Work instructions:
What is needed here is an exact repetition of the records below, beginning at the line that has "Ta7C6 & I4/mmm" and stopping after the line that has "facet & DFT".

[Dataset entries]
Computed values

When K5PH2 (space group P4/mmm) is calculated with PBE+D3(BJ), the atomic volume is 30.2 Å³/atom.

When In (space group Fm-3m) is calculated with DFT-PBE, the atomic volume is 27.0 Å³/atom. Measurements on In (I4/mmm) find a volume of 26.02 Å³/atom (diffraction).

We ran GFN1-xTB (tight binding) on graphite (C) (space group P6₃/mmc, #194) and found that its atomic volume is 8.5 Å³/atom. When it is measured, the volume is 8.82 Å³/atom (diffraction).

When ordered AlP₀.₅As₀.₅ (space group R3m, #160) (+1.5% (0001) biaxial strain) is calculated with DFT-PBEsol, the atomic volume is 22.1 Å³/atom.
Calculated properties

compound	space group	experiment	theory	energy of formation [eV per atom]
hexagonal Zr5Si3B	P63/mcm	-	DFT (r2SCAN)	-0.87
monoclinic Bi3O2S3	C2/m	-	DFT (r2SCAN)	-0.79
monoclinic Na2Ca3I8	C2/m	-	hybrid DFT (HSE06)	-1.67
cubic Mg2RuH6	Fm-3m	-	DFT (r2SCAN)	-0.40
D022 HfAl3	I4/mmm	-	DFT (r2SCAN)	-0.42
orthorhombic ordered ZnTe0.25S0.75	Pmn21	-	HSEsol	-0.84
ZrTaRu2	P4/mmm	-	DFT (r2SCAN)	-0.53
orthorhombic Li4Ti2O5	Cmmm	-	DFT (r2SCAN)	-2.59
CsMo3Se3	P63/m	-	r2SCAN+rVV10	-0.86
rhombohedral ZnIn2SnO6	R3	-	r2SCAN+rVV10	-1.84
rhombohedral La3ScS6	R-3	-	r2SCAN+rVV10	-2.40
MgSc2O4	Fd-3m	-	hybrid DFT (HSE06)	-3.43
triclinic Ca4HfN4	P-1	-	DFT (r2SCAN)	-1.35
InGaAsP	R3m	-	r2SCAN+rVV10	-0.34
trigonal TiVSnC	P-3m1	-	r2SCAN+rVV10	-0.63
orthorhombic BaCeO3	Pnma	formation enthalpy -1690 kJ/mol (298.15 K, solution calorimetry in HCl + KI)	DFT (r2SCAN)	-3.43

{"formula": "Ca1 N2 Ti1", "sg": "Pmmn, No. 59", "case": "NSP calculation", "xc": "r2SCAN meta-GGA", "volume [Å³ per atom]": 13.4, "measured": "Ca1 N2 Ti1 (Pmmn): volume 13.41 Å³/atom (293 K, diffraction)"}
==
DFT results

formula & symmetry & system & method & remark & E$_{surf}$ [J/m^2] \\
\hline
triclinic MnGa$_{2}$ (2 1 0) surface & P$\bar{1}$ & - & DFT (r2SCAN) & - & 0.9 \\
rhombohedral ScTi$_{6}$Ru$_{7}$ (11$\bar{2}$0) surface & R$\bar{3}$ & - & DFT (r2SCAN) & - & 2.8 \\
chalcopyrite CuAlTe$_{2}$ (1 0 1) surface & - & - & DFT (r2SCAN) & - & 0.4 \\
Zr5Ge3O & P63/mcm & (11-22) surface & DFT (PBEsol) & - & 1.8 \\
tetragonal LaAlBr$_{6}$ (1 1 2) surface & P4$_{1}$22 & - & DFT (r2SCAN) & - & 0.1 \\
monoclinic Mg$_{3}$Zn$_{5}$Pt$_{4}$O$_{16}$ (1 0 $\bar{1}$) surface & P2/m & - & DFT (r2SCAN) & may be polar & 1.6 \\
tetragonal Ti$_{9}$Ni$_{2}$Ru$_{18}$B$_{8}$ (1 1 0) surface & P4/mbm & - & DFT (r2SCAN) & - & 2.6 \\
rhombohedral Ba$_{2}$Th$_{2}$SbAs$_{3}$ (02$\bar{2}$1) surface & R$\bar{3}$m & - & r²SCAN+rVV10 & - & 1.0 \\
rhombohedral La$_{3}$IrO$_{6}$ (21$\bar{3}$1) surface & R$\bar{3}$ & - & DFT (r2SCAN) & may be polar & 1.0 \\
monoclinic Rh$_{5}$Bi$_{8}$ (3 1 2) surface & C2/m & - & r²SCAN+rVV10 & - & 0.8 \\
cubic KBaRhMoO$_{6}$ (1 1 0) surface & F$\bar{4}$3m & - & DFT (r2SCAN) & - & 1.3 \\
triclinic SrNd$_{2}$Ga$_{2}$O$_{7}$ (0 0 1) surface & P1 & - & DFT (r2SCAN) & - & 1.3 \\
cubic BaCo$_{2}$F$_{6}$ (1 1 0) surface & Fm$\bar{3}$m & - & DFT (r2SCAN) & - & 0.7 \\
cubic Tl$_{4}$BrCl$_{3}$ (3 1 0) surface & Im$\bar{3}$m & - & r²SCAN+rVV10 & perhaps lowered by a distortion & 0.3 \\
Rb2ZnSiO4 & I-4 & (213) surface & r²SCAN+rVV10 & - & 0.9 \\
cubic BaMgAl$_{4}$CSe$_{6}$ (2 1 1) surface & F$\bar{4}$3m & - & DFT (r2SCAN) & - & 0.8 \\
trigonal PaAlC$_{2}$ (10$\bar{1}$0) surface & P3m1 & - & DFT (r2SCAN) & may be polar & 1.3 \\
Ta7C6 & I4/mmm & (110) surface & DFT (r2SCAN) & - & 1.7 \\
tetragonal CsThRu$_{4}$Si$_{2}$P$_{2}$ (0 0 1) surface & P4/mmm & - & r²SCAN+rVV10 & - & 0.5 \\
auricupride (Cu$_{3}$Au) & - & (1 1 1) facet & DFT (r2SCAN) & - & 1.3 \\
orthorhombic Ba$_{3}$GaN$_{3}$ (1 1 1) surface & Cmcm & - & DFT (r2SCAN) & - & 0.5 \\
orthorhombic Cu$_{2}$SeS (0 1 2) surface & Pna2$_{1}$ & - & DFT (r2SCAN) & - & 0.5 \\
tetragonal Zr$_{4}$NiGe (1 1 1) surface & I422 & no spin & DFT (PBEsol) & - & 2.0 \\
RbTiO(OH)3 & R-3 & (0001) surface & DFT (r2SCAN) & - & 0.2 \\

Exercise answer:
Ta7C6 & I4/mmm & (110) surface & DFT (r2SCAN) & - & 1.7 \\
tetragonal CsThRu$_{4}$Si$_{2}$P$_{2}$ (0 0 1) surface & P4/mmm & - & r²SCAN+rVV10 & - & 0.5 \\
auricupride (Cu$_{3}$Au) & - & (1 1 1) facet & DFT (r2SCAN) & - & 1.3 \\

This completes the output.